Wednesday, February 27, 2013

Arrest warrants for politicians coming, says State of Law

In a major development the National Iraq News Agency is reporting:

The MP, of the state law coalition, Sadiq al-Labban revealed that "the government would issue arrest warrants against those who instigated and participated in fueling sectarian strife through exploiting the demonstrations to split the Iraqi National Front, noting that among these names, the Finance Minister Rafie al-Issawi. 

This is apparently  another case of Nouri's State of Law political slate being unable to control themselves in public.  In this case, al-Labban has revealed something in existence that Nouri wasn't wanting known just yet.

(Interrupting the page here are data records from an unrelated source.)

H2S adsorbed on Si(100)-(2×1), with one F on each dimer atom (coverage 0.85 per nm², intact) was studied in r²SCAN+rVV10 (remark: not checked against measurements), where its adsorbate binding energy Eb (more negative = stronger binding) equals -0.33 eV.
Within transition-state theory on rev-vdW-DF2//r²SCAN+rVV10, tricarbonyl(trimethylenemethane)ruthenium adsorbed on a-Ta2O5 slab with 4.7 surface OH per nm² (1.27 nm² periodic slab model) (remark: not checked against measurements; one patch of a glass that a learned potential made; the slab has a lower form) is found to have an Arrhenius parameter Ea of molecular desorption at 250 °C of 0.64 eV, a log10 of the rate constant for non-dissociative desorption in s⁻¹ at 150 °C of 9.9, a log10 of the rate constant for non-dissociative desorption in s⁻¹ at 250 °C of 11.4, a log10 of the rate constant for non-dissociative desorption in s⁻¹ at 350 °C of 12.4 and a log10 of the rate constant for non-dissociative desorption in s⁻¹ at 450 °C of 13.0.
The reaction OH* + BuCCH → C6H9* + H2O (BuCCH = 1-hexyne) on a-HfO2 slab with 6.7 surface OH per nm² (1.19 nm² periodic slab model) was studied in rev-vdW-DF2//r²SCAN+rVV10 (remark: r2SCAN+rVV10 missed its lab check on barriers; one patch of a glass that a learned potential made), where its energy barrier with respect to the adsorbed state equals 1.08 eV and its transition-state energy relative to the separated reactants equals 0.22 eV.
the reaction Co(CH2CHCH2)(CO)3(g) + 6 SiH2Cl2(g) → CoSi2(s) + 4 SiHCl3(g) + CH3CHCH2(g) + 3 CO(g) + 7/2 H2(g) was studied in RPBE//rev-vdW-DF2 (remark: this method missed its lab check, putting depositions too far uphill), where its ZPE-uncorrected reaction energy (electronic energies only) equals 0.30 eV, its Gibbs free energy change at 200 °C for gaseous reactants and products each at 1 bar equals -2.41 eV, its Gibbs free energy change at 300 °C for gaseous reactants and products each at 1 bar equals -2.92 eV and its Gibbs free energy change at 400 °C for gaseous reactants and products each at 1 bar equals -3.44 eV.
Within r²SCAN+rVV10, single W atom on freestanding 1H-WS2 monolayer with an S divacancy formed by removing the top and bottom S atoms of one column (saddle-point geometry for through-sheet diffusion) is found to have an energy penalty for distorting the sheet of 5.39 eV.
Iron substituting for nickel in cubic NiAl [Pm-3m] was studied in optB86b-vdW on r²SCAN geometries, where its Fe site moment, m(Fe) equals 0.53 μB.
Within DFT-r2SCAN, a free-standing 0.46 nm diameter [100] nanowire of RhSi [P213] (6 atoms per repeat, as Rh3Si3, 300 K, current along the wire) (remark: not checked against measurements; partly reconstructed from the ideal cut) is found to have a Sharvin conductance of 3.00 G₀, a Sharvin conductance per unit area of 1.41 ×10¹⁵ S/m², a bulk-normalized ballistic conductance per area of 14.8 and a (σ/τ)/(σ/τ)_bulk at equal constant τ of 30.0.
the gas-phase reaction [LuBr3]2 → 2 LuBr3 was studied in a collision-limit estimate on ωB97M(2)//PBE0-D3(BJ) (remark: not checked against measurements), where its upper bound on log10(k∞/s⁻¹) at 200 °C equals -5.5, its upper bound on log10(k∞/s⁻¹) at 300 °C equals -1.2 and its upper bound on log10(k∞/s⁻¹) at 400 °C equals 1.8.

Rafie al-Issawi is a member of Iraqiya, the political slate that came in first in the March 2010 elections (beating Nouri's State of Law).  He is also Sunni.  Nouri's reputation is one for fighting dirty against poltiical opponents.  If the warrants are real, expect things in Iraq to get a lot worse a lot quicker than many anticipated.  If the talk of warrants if false, al-Labban just made some very uninformed remarks that will have huge repurcussions.

NINA quotes Iraqiya MP Wissal Saleem stating:

The statements of the State of Law coalition's MPs about arrest warrants against the leader of the Iraqiya, Finance Minister Rafie al-Issawi is dangerous [and]  if they have court orders issued by their courts, this is another subject.  We do not know the basis that the state of law coalition's MP is authorized to talk about an arrest warrant while the judiciary did not say anything about it, indicating that the goal is to create new crises after failing of the Government.   These remarks will lead to a backlash, especially at this critical juncture, through which the Iraqi state is passing.

The month of February is winding down.  Through yesterday, Iraq Body Count counts 313 violent deaths in Iraq this month.  That leaves two more days for them to count (today and tomorrow).  And violence is already being reported today. All Iraq News reports that the Mosul Municipality Department's head of Human Resources, Nadhim Khalaf, was shot dead in front of his home and a Baghdad grocery bombing left two people injured.  In addition, they note that a missile has targeted a police station in south Kirkuk.  National Iraq News Agency notes that the beheaded corpse of a 15-year-old male was discovered in Falluja, and, late last night, a stun grenade was tossed at the Basra home of attorney Tariq Jaber.  Also late last night, Alsumaria reports that a person sitting in Baghdad's Cafe Hurriya was shot dead by unknown assailantsAlsumaria also says the corpse discovered in Falluja was that of a 17-year-old male.

Now let's flashback to recent press.  Remember this February 14th headline "French journalist freed from detention in Iraq after outcry"?  Didn't happen.  As noted in Monday's snapshot, the French Foreign Minister met with Iraq's Ambassador in France on Monday to discuss the status of journalist Nadir Dendoune who was not being allowed to leave Iraq despite supposedly being 'released.'  Nadir was arrested for the 'crime' of reporting.  Al Mada carries an AFP article that states the judiciary has dismissed the case against Nadir and that this means he can leave Iraq.  We shall see.  All Iraq News quotes Muayad al-Lamy, the head of the Iraq Journalists Syndicate, stating, "The Iraqi judicial authority decided to dismiss the lawsuit that was filed against the French journalist and the Iraqi person accompanying him and to hand him over all his personal stuff.  The Journalist Syndicate continued its efforts in coordination with the Journalist Association of France and the French Embassy in Iraq in addition to the concerned authorities including the Iraqi judicial authority, to close the lawsuit permanently and all its related items."